WASHINGTON — More than 70 British companies embarked on a six-month trial of a four-day workweek at the beginning of June. Now, about halfway through the pilot program, many said there has been no loss of productivity, according to the survey published Wednesday.
The trial, which is led by nonprofit organization 4 Day Week Global, has more than 3,300 employees in the United Kingdom getting a paid day off each week.
Mid-trial results were reported by 41 of the participating companies, which showed 88% claiming that the four-day workweek model is working "well" for them, according to the press release.
The results also demonstrated many companies were likely to continue the four-day workweek beyond the pilot program, with 35 of the 41 companies responding "likely" or "extremely likely."
"The four-day week trial so far has been extremely successful for us. Productivity has remained high, with an increase in wellness for the team, along with our business performing 44% better financially," said Trio Media CEO Claire Daniels in the statement.
A key figure showed 39 out of the 41 companies said their productivity remained the same or improved when implementing the change. Fifteen percent of the companies had reported a significant improvement in productivity.

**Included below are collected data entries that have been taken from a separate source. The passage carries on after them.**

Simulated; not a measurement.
{"formula": "MnFe14Ga", "space_group": "Cmmm", "property": "plasma frequency and Fermi velocity", "method": {"name": "r²SCAN", "program": "The DFT code and BoltzTraP2 26.3.1", "known_error": "In our tests on 28 metals, its plasma frequencies missed the measured ones by 13% in the median and were mostly too high, most of all in the magnets Fe and FeSn, at 1.7 and 2.6 times the measured."}, "notes": ["BoltzTraP2 interpolated the bands from 3543 irreducible k-points. The sums over the Fermi surface are at 300 K, without spin–orbit coupling. The plasma frequency is Drude's, unscreened. All electrons are taken to have one mean free path λ, which isn't calculated. Correlations that make electrons heavier are left out.", "These are the figures of the magnetic order that is given, and can change much with that order.", "The remaining notes are on the crystal's structure and ground state.", "r²SCAN puts the magnetic metals Cr, Fe and Co too low in energy beside many of their compounds, so one that has been made can seem unstable, most of all where that element is among its competing phases.", "r²SCAN can give a metal moments that are too large, or that the real one lacks, and can choose the wrong order."], "structure": {"cell": {"a": 5.783, "b": 8.156, "c": 8.11}, "sites": [["Mn", "2a", 0, 0, 0], ["Fe", "2c", 0.5, 0, 0.5], ["Fe", "2d", 0, 0, 0.5], ["Fe", "4e", 0.25, 0.25, 0], ["Fe", "4f", 0.25, 0.25, 0.5], ["Fe", "8n", 0, 0.2484, 0.2476], ["Fe", "8o", 0.2501, 0, 0.2579], ["Ga", "2b", 0.5, 0, 0]], "relaxed_in": "r²SCAN", "starting_structure": "a calculated one from the Alexandria database"}, "values": {"plasma_frequency_eV": 4.55, "rms_fermi_velocity_1e5_m_per_s": 3.59, "resistivity_times_mean_free_path_1e-16_ohm_m2": 11.6, "lowest_plasma_frequency_eV": 4.38, "highest_plasma_frequency_eV": 4.83, "resistivity_times_mean_free_path_along_best_axis_1e-16_ohm_m2": 9.26, "resistivity_times_mean_free_path_along_worst_axis_1e-16_ohm_m2": 13.9, "spin_polarisation_of_current_percent": 63}, "ground_state": {"method": "r²SCAN", "program": "dft", "energy_above_hull_meV_per_atom": 37, "magnetic_order": "ferromagnetic"}, "notes_on_the_results": {"notes": ["The plasma frequency is 4.83 eV along a, 4.41 along c and 4.38 along b, with a root mean square of 4.55.", "The resistivity times λ is 9.26 × 10⁻¹⁶ Ω m² along a, 12.8 along b and 13.9 along c, with a harmonic mean of 11.6.", "The mean plasma frequency is 4.10 eV for the majority spin and 1.97 eV for the minority spin, which add in squares. In these sums the two spins have 0.16 and 0.57 states per eV and atom, with root-mean-square velocities of 6.86 and 1.76 × 10⁵ m/s. With one relaxation time, the current's spin polarisation is 63%, in favour of the majority spin."]}, "run_times": {"this_property": ["r²SCAN single point with band energies, 32 runs (16 atoms, 1,024 k-points, spin-polarised): from 58 s (bands at 78 k-points) to 1.9 min (bands at 193 k-points) on 16 vCPUs (AMD EPYC), summing to 46 min.", "BoltzTraP2, band interpolation and Boltzmann transport, 4 runs (16 atoms, 24 bands): from 15 s (78 irreducible k-points) to 33 s (1,281 irreducible k-points) on 4 vCPUs, summing to 91 s.", "BoltzTraP2, band interpolation and Boltzmann transport (16 atoms, 24 bands, 3,543 irreducible k-points): 62 s on 32 vCPUs (AMD EPYC).", "Together these used 13 vCPU-hours."]}}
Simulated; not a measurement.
{"formula": "Y4Pt3Ga16", "space_group": "P4/mmm", "property": "Bader charges", "method": {"name": "r²SCAN, with Bader's analysis of the density", "program": "our DFT code", "known_error": "In our tests on over 100 crystals, our DFT code's and VASP's mean charges of an element differed by 0.01 e in the median, and by about 0.3 e at most, in perchlorates, where our DFT code's match a calculation with all the electrons."}, "notes": ["Sites are numbered by element in the order of the structure's list, and are given only where an element's atoms differ by 0.05 e or more.", "A Bader charge is not an oxidation state: in a salt it's usually smaller, and in an alloy it also counts how the atoms share the space.", "Our own script averages the atoms' charges, and gives any maximum of the density on a bond between two like atoms of a non-metal or metalloid to those atoms.", "Electrons between the atoms, as in an electride, count as an atom's unless the density has a maximum there.", "The values leave out spin–orbit coupling."], "values": {"mean_charges_e": {"Y": 1.57, "Pt": -1.38, "Ga": -0.13}, "charges_of_unlike_sites_e": {"Pt1": -1.27, "Pt2": -1.44, "Ga1": -0.3, "Ga2": -0.47, "Ga3": -0.35, "Ga4": 0.1}, "mean_basin_volumes_Å3": {"Y": 15.4, "Pt": 23.4, "Ga": 18.0}}, "structure": {"cell": {"a": 6.168, "c": 11.016}, "sites": [["Y", "4i", 0, 0.5, 0.1915], ["Pt", "1a", 0, 0, 0], ["Pt", "2e", 0, 0.5, 0.5], ["Ga", "2g", 0, 0, 0.2324], ["Ga", "2h", 0.5, 0.5, 0.2015], ["Ga", "4j", 0.2915, 0.2915, 0], ["Ga", "8r", 0.2528, 0.2528, 0.3762]], "relaxed_in": "r²SCAN", "starting_structure": "a calculated one from the Alexandria database"}, "ground_state": {"method": "r²SCAN", "program": "our DFT code", "energy_above_hull_meV_per_atom": 0, "magnetic_order": "none"}, "run_times": {"this_property": ["Our DFT code, r²SCAN single point with Bader charges (23 atoms, 192 k-points): 27 s on 16 vCPUs (Intel Xeon)."]}}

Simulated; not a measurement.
{"formula": "SrIrGa3", "space_group": "I4mm", "property": "plasma frequency and Fermi velocity", "method": {"name": "r²SCAN", "program": "The DFT code and BoltzTraP2 26.3.1", "known_error": "In our tests on 28 metals, its plasma frequencies missed the measured ones by 13% in the median and were mostly too high, most of all in the magnets Fe and FeSn, at 1.7 and 2.6 times the measured."}, "notes": ["BoltzTraP2 interpolated the bands from 180 irreducible k-points. The sums over the Fermi surface are at 300 K, without spin–orbit coupling. The plasma frequency is Drude's, unscreened. All electrons are taken to have one mean free path λ, which isn't calculated. Correlations that make electrons heavier are left out."], "values": {"plasma_frequency_eV": 5.3, "rms_fermi_velocity_1e5_m_per_s": 6.78, "resistivity_times_mean_free_path_1e-16_ohm_m2": 12.6, "lowest_plasma_frequency_eV": 4.39, "highest_plasma_frequency_eV": 5.7, "resistivity_times_mean_free_path_along_best_axis_1e-16_ohm_m2": 10.8, "resistivity_times_mean_free_path_along_worst_axis_1e-16_ohm_m2": 18.6}, "structure": {"cell": {"a": 4.391, "c": 10.542}, "sites": [["Sr", "2a", 0, 0, 0], ["Ir", "2a", 0, 0, 0.3675], ["Ga", "2a", 0, 0, 0.5992], ["Ga", "4b", 0, 0.5, 0.2545]], "relaxed_in": "r²SCAN", "starting_structure": "a calculated one from the Open Quantum Materials Database"}, "ground_state": {"method": "r²SCAN", "program": "dft", "energy_above_hull_meV_per_atom": 44, "magnetic_order": "none"}, "notes_on_the_results": {"notes": ["The plasma frequency is 5.70 eV in the ab plane and 4.39 along c, with a root mean square of 5.30. On their own k-mesh, these sums have 0.47 states per eV and atom at the Fermi level.", "The resistivity times λ is 10.8 × 10⁻¹⁶ Ω m² in the ab plane and 18.6 along c, with a harmonic mean of 12.6.", "The remaining notes are on the crystal's structure and ground state.", "Another structure of this formula, one from Alexandria in space group Cmcm, lies 23 meV per atom below the crystal."]}, "run_times": {"this_property": ["r²SCAN single point with band energies, 3 runs (5 atoms, 512 k-points): from 17 s (bands at 89 k-points) to 32 s (bands at 320 k-points) on 4 vCPUs (Intel Xeon), summing to 72 s.", "BoltzTraP2, band interpolation and Boltzmann transport, 2 runs (5 atoms): 7 s (4 bands, 89 irreducible k-points) and 9 s (5 bands, 180 irreducible k-points) on 4 vCPUs (AMD EPYC).", "Together these used 5.9 vCPU-minutes."]}}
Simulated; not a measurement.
{"formula": "VMn2Rh3", "space_group": "Pmmm", "property": "magnetic moments under pressure", "method": {"name": "r²SCAN, from cells of slightly less and more volume with the shape and atoms relaxed, at 0 K", "program": "dft", "known_error": "In our tests of r²SCAN on three strongly magnetic metals, the net moment's fall with pressure was within 12% of the measured one in two of them, but three times too small in YFe₂, and in 29 crystals whose d ln m/d ln V was 1 or more, another meta-GGA found no magnetic order in half, and typically differed by a factor of two in the rest."}, "notes": ["r²SCAN can give V, Cr or Mn moments that are too large, or that the real metal lacks, and may then make it far too soft. In one test, on ten metals in which a third or more of the atoms were of those elements and had at least 1 μB, three bulk moduli were 24 to 43% below the measured ones, and the rest within 18%.", "The remaining notes are on the crystal's structure and ground state.", "r²SCAN can give a metal moments that are too large, or that the real one lacks, and can choose the wrong order.", "r²SCAN's large moments on Mn made several metals' volumes over 5% too large in our tests."], "caution": "Some of these results are doubtful; see the notes after them.", "values": {"log_moment_slope_with_log_volume": 0.86, "hydrostatic_bulk_modulus_GPa": 186}, "structure": {"cell": {"a": 2.802, "b": 3.467, "c": 8.465}, "sites": [["V", "1a", 0, 0, 0], ["Mn", "2q", 0, 0, 0.3378], ["Rh", "1h", 0.5, 0.5, 0.5], ["Rh", "2t", 0.5, 0.5, 0.1623]], "relaxed_in": "r²SCAN", "starting_structure": "a calculated one from the Alexandria database"}, "ground_state": {"method": "r²SCAN", "program": "dft", "energy_above_hull_meV_per_atom": 22, "magnetic_order": "ferrimagnetic"}, "notes_on_the_results": {"notes": ["With 2% less and more volume (steps of 0.02 in ln V), and the shape and atoms relaxed, in the same magnetic order, the pressure changes by +3.92 and −3.52 GPa, which is a bulk modulus of 186 GPa. Each 1% of volume changes a by 0.42%, b by 0.08% and c by 0.50%.", "The integral of the spin density's size, which is 1.52 μB per atom, changes by −1.70% when squeezed and by +1.75% when stretched, so d ln m/d ln V is 0.86. The net moment changes by −0.021 and +0.027 μB per formula unit.", "Its elastic constants didn't settle whether the structure is mechanically stable, and these results are for it with its symmetry kept.", "The remaining notes are on the crystal's structure and ground state.", "The crystal's relaxation began in space group P4/mmm with 6 atoms in the primitive cell, and didn't keep that symmetry."]}, "run_times": {"this_property": ["r²SCAN relaxation in a fixed cell, 8 runs (12 atoms, 560 k-points, spin-polarised): from 21 s (3 steps) to 57 s (2 steps) on 16 vCPUs, summing to 6.0 min."]}}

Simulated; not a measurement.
{"series": "CH3C(CH)C(CH2)CH3*, on the clean faces of conductors", "what_changes": "the face", "about": "These values are gathered from the members' own records, and the series may have further members that aren't given here. A pair of members is compared in the methods that have both. The methods disagree on it if two put it in opposite orders, each by more than any stated margin, and it's otherwise too close to tell if one is within that margin. Signs are counted likewise. A percentage is null where the mean size is within the margin. Agreement between methods doesn't show that they're right.", "quantities": [{"quantity": "the energy of 6 CH4(g) → CH3C(CH)C(CH2)CH3* + 7.5 H2(g), in eV", "methods_and_checks": ["Plane-wave PAW DFT. rev-vdW-DF2 made the structures and vibrations, from starts that learned potentials proposed, and r²SCAN+rVV10, optB88-vdW and RPBE are single points on those structures. optB88-vdW is close kin to rev-vdW-DF2, so their agreement shows little, and RPBE has no dispersion, so it binds large fragments too weakly. A star marks what is adsorbed. Each fragment is alone in its cell on a clean face, where a film that grows is crowded and rough. Energies are electronic, with no zero-point energy unless they say so. Against 9 binding energies of H, O and small molecules on Ru, Rh and Ir, derived from measurements, the mean absolute error was 0.33 eV (29% of the mean size) in rev-vdW-DF2, 0.49 (43%) in r²SCAN+rVV10, 0.33 (29%) in optB88-vdW and 0.29 (25%) in RPBE. In rev-vdW-DF2, all of them were too strong. RPBE's error is mostly that of NH₃ and two alkanes, which it binds too weakly or not at all. In rev-vdW-DF2, 7 differences between them of over 0.2 eV (0.61 on average) were 25% off, and 100% had the right sign. So rev-vdW-DF2 missed our pass mark (0.2 eV and 25%, with differences under 50% off and 85% right in sign). Trends between faces are barely tested. No measured case had a halogen, a precursor or a large ligand, or was on Mo or a compound."], "members": [{"member": "CsCl-type RuSi(110)", "rev-vdW-DF2": 4.93, "r²SCAN+rVV10": 5.57, "optB88-vdW": 4.96, "RPBE": 7.17}, {"member": "Ru(0001)", "rev-vdW-DF2": 3.46, "r²SCAN+rVV10": 3.82, "optB88-vdW": 3.65, "RPBE": 5.91}, {"member": "Ru(10-11)", "rev-vdW-DF2": 3.29, "r²SCAN+rVV10": 3.63, "optB88-vdW": 3.48, "RPBE": 5.76}, {"member": "Ru(10-15)", "rev-vdW-DF2": 3.45, "r²SCAN+rVV10": 3.78, "optB88-vdW": 3.61, "RPBE": 5.9}], "agreement": {"margin": 0.05, "all methods but RPBE": {"on_each_member's_sign": {"agree": 4, "disagree": 0}, "on_each_pair's_order": {"agree": 5, "disagree": 0, "too_close_to_tell": 1}}, "all methods": {"on_each_member's_sign": {"agree": 4, "disagree": 0}, "on_each_pair's_order": {"agree": 5, "disagree": 0, "too_close_to_tell": 1}}, "r²SCAN+rVV10 against rev-vdW-DF2": {"on_each_member's_sign": {"agree": 4, "disagree": 0}, "on_each_pair's_order": {"agree": 5, "disagree": 0, "too_close_to_tell": 1}, "mean_difference": 0.417, "mean_absolute_difference_as_percent_of_the_mean_size": 11.0, "mean_absolute_difference_in_changes_between_members_as_percent_of_their_mean_size": 19.3}, "optB88-vdW against rev-vdW-DF2": {"on_each_member's_sign": {"agree": 4, "disagree": 0}, "on_each_pair's_order": {"agree": 5, "disagree": 0, "too_close_to_tell": 1}, "mean_difference": 0.142, "mean_absolute_difference_as_percent_of_the_mean_size": 3.8, "mean_absolute_difference_in_changes_between_members_as_percent_of_their_mean_size": 10.3}, "RPBE against rev-vdW-DF2": {"on_each_member's_sign": {"agree": 4, "disagree": 0}, "on_each_pair's_order": {"agree": 5, "disagree": 0, "too_close_to_tell": 1}, "mean_difference": 2.4, "mean_absolute_difference_as_percent_of_the_mean_size": 63.5, "mean_absolute_difference_in_changes_between_members_as_percent_of_their_mean_size": 14.0}}}]}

The trial is conducted with the help of Autonomy, an independent think tank, and researchers at Cambridge University, Boston College and Oxford University.
"The organisations in the United Kingdom pilot are contributing real-time data and knowledge that are worth their weight in gold," 4 Day Week Global CEO Joe O’Connor said in the press release. "Essentially, they are laying the foundation for the future of work by putting a four-day week into practice, across every size of business and nearly every sector, and telling us exactly what they are finding as they go."
4 Day Week Global isn't the only one tackling the proposed workweek shift, as California introduced a bill in April that aimed at shortening work weeks to 32 hours for large companies with more than 500 employees.
While most of the outcomes in the mid-trial results were positive, O'Connor also recognized that the shift may be have "some understandable hurdles -- especially among those which have comparatively fixed or inflexible practices, systems or cultures, which date back well into the last century."